YOUR OBJECTIVE:
Quote all of the entries word for word.

++++ TASK DATA ++++

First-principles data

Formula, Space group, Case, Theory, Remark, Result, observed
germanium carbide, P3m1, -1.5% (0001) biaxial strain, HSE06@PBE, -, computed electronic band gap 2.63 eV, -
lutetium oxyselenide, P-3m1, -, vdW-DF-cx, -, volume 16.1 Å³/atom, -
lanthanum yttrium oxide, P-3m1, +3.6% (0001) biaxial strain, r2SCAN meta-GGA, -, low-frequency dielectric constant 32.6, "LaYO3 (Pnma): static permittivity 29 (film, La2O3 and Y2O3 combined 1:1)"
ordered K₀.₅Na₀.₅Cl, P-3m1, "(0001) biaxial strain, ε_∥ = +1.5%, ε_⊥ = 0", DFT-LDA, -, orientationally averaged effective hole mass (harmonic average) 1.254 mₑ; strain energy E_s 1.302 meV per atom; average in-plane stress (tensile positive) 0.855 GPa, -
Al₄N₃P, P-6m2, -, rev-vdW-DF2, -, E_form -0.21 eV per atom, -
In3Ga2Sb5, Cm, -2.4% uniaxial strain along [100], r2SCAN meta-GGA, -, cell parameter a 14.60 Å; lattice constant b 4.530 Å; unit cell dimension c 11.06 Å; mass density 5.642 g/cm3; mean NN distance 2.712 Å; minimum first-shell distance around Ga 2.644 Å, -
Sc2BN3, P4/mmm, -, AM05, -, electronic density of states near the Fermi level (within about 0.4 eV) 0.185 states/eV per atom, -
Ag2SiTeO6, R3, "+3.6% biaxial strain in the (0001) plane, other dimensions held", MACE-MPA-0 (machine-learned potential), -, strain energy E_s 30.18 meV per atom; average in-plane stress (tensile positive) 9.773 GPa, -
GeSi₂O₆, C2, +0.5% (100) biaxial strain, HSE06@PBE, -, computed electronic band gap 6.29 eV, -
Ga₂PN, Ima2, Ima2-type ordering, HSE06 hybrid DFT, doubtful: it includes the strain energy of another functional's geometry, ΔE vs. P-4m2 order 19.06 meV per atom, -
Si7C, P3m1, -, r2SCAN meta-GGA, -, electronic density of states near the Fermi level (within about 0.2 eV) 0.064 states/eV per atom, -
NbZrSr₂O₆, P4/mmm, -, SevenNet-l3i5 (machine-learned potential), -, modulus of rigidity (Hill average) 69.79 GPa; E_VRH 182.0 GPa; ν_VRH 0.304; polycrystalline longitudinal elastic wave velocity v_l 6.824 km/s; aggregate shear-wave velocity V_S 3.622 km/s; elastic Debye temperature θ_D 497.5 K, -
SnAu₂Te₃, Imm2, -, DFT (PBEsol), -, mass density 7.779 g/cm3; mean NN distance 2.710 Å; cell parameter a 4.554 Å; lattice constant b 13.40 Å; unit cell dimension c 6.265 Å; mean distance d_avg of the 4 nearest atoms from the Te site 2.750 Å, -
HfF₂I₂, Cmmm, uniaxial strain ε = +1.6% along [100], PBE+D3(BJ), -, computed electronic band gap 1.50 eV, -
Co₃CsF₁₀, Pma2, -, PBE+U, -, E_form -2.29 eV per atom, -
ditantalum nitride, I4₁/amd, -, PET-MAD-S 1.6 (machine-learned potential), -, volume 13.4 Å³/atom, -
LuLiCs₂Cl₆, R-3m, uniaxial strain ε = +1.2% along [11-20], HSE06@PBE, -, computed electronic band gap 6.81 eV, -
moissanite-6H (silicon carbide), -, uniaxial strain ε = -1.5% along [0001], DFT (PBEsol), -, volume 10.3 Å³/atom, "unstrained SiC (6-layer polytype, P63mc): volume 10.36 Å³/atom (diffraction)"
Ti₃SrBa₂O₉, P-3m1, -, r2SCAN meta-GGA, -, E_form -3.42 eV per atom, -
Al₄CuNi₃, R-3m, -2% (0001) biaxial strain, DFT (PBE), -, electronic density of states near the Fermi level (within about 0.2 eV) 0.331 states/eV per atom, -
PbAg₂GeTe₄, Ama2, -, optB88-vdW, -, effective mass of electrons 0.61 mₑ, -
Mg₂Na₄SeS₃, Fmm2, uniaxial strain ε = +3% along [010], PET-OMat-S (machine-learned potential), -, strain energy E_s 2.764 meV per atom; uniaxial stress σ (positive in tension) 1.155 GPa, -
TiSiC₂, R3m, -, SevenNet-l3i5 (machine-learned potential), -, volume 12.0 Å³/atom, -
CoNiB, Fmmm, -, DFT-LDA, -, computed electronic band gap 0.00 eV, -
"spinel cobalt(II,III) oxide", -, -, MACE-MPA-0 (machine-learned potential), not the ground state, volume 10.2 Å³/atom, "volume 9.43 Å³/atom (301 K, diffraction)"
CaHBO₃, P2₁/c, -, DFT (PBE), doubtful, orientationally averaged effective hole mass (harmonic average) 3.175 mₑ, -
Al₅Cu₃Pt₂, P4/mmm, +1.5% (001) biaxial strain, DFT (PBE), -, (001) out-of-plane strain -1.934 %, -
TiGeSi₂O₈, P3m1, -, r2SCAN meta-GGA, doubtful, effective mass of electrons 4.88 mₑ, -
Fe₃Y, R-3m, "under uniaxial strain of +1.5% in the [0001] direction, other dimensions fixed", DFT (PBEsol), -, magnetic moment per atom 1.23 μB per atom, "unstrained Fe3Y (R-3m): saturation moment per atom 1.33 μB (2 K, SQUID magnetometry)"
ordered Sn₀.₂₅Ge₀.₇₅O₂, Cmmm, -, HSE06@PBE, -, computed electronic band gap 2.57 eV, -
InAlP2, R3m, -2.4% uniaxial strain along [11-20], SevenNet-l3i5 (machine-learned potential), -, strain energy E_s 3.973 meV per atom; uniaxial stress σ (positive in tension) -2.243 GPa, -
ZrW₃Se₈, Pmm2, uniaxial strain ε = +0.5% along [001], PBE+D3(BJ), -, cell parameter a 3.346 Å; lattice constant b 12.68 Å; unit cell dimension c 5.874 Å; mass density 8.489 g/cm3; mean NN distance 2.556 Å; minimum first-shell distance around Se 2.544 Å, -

++++

ANSWER FOR THE TASK:
First-principles data

Formula, Space group, Case, Theory, Remark, Result, observed
germanium carbide, P3m1, -1.5% (0001) biaxial strain, HSE06@PBE, -, computed electronic band gap 2.63 eV, -
lutetium oxyselenide, P-3m1, -, vdW-DF-cx, -, volume 16.1 Å³/atom, -
lanthanum yttrium oxide, P-3m1, +3.6% (0001) biaxial strain, r2SCAN meta-GGA, -, low-frequency dielectric constant 32.6, "LaYO3 (Pnma): static permittivity 29 (film, La2O3 and Y2O3 combined 1:1)"
ordered K₀.₅Na₀.₅Cl, P-3m1, "(0001) biaxial strain, ε_∥ = +1.5%, ε_⊥ = 0", DFT-LDA, -, orientationally averaged effective hole mass (harmonic average) 1.254 mₑ; strain energy E_s 1.302 meV per atom; average in-plane stress (tensile positive) 0.855 GPa, -
Al₄N₃P, P-6m2, -, rev-vdW-DF2, -, E_form -0.21 eV per atom, -
In3Ga2Sb5, Cm, -2.4% uniaxial strain along [100], r2SCAN meta-GGA, -, cell parameter a 14.60 Å; lattice constant b 4.530 Å; unit cell dimension c 11.06 Å; mass density 5.642 g/cm3; mean NN distance 2.712 Å; minimum first-shell distance around Ga 2.644 Å, -
Sc2BN3, P4/mmm, -, AM05, -, electronic density of states near the Fermi level (within about 0.4 eV) 0.185 states/eV per atom, -
Ag2SiTeO6, R3, "+3.6% biaxial strain in the (0001) plane, other dimensions held", MACE-MPA-0 (machine-learned potential), -, strain energy E_s 30.18 meV per atom; average in-plane stress (tensile positive) 9.773 GPa, -
GeSi₂O₆, C2, +0.5% (100) biaxial strain, HSE06@PBE, -, computed electronic band gap 6.29 eV, -
Ga₂PN, Ima2, Ima2-type ordering, HSE06 hybrid DFT, doubtful: it includes the strain energy of another functional's geometry, ΔE vs. P-4m2 order 19.06 meV per atom, -
Si7C, P3m1, -, r2SCAN meta-GGA, -, electronic density of states near the Fermi level (within about 0.2 eV) 0.064 states/eV per atom, -
NbZrSr₂O₆, P4/mmm, -, SevenNet-l3i5 (machine-learned potential), -, modulus of rigidity (Hill average) 69.79 GPa; E_VRH 182.0 GPa; ν_VRH 0.304; polycrystalline longitudinal elastic wave velocity v_l 6.824 km/s; aggregate shear-wave velocity V_S 3.622 km/s; elastic Debye temperature θ_D 497.5 K, -
SnAu₂Te₃, Imm2, -, DFT (PBEsol), -, mass density 7.779 g/cm3; mean NN distance 2.710 Å; cell parameter a 4.554 Å; lattice constant b 13.40 Å; unit cell dimension c 6.265 Å; mean distance d_avg of the 4 nearest atoms from the Te site 2.750 Å, -
HfF₂I₂, Cmmm, uniaxial strain ε = +1.6% along [100], PBE+D3(BJ), -, computed electronic band gap 1.50 eV, -
Co₃CsF₁₀, Pma2, -, PBE+U, -, E_form -2.29 eV per atom, -
ditantalum nitride, I4₁/amd, -, PET-MAD-S 1.6 (machine-learned potential), -, volume 13.4 Å³/atom, -
LuLiCs₂Cl₆, R-3m, uniaxial strain ε = +1.2% along [11-20], HSE06@PBE, -, computed electronic band gap 6.81 eV, -
moissanite-6H (silicon carbide), -, uniaxial strain ε = -1.5% along [0001], DFT (PBEsol), -, volume 10.3 Å³/atom, "unstrained SiC (6-layer polytype, P63mc): volume 10.36 Å³/atom (diffraction)"
Ti₃SrBa₂O₉, P-3m1, -, r2SCAN meta-GGA, -, E_form -3.42 eV per atom, -
Al₄CuNi₃, R-3m, -2% (0001) biaxial strain, DFT (PBE), -, electronic density of states near the Fermi level (within about 0.2 eV) 0.331 states/eV per atom, -
PbAg₂GeTe₄, Ama2, -, optB88-vdW, -, effective mass of electrons 0.61 mₑ, -
Mg₂Na₄SeS₃, Fmm2, uniaxial strain ε = +3% along [010], PET-OMat-S (machine-learned potential), -, strain energy E_s 2.764 meV per atom; uniaxial stress σ (positive in tension) 1.155 GPa, -
TiSiC₂, R3m, -, SevenNet-l3i5 (machine-learned potential), -, volume 12.0 Å³/atom, -
CoNiB, Fmmm, -, DFT-LDA, -, computed electronic band gap 0.00 eV, -
"spinel cobalt(II,III) oxide", -, -, MACE-MPA-0 (machine-learned potential), not the ground state, volume 10.2 Å³/atom, "volume 9.43 Å³/atom (301 K, diffraction)"
CaHBO₃, P2₁/c, -, DFT (PBE), doubtful, orientationally averaged effective hole mass (harmonic average) 3.175 mₑ, -
Al₅Cu₃Pt₂, P4/mmm, +1.5% (001) biaxial strain, DFT (PBE), -, (001) out-of-plane strain -1.934 %, -
TiGeSi₂O₈, P3m1, -, r2SCAN meta-GGA, doubtful, effective mass of electrons 4.88 mₑ, -
Fe₃Y, R-3m, "under uniaxial strain of +1.5% in the [0001] direction, other dimensions fixed", DFT (PBEsol), -, magnetic moment per atom 1.23 μB per atom, "unstrained Fe3Y (R-3m): saturation moment per atom 1.33 μB (2 K, SQUID magnetometry)"
ordered Sn₀.₂₅Ge₀.₇₅O₂, Cmmm, -, HSE06@PBE, -, computed electronic band gap 2.57 eV, -
InAlP2, R3m, -2.4% uniaxial strain along [11-20], SevenNet-l3i5 (machine-learned potential), -, strain energy E_s 3.973 meV per atom; uniaxial stress σ (positive in tension) -2.243 GPa, -
ZrW₃Se₈, Pmm2, uniaxial strain ε = +0.5% along [001], PBE+D3(BJ), -, cell parameter a 3.346 Å; lattice constant b 12.68 Å; unit cell dimension c 5.874 Å; mass density 8.489 g/cm3; mean NN distance 2.556 Å; minimum first-shell distance around Se 2.544 Å, -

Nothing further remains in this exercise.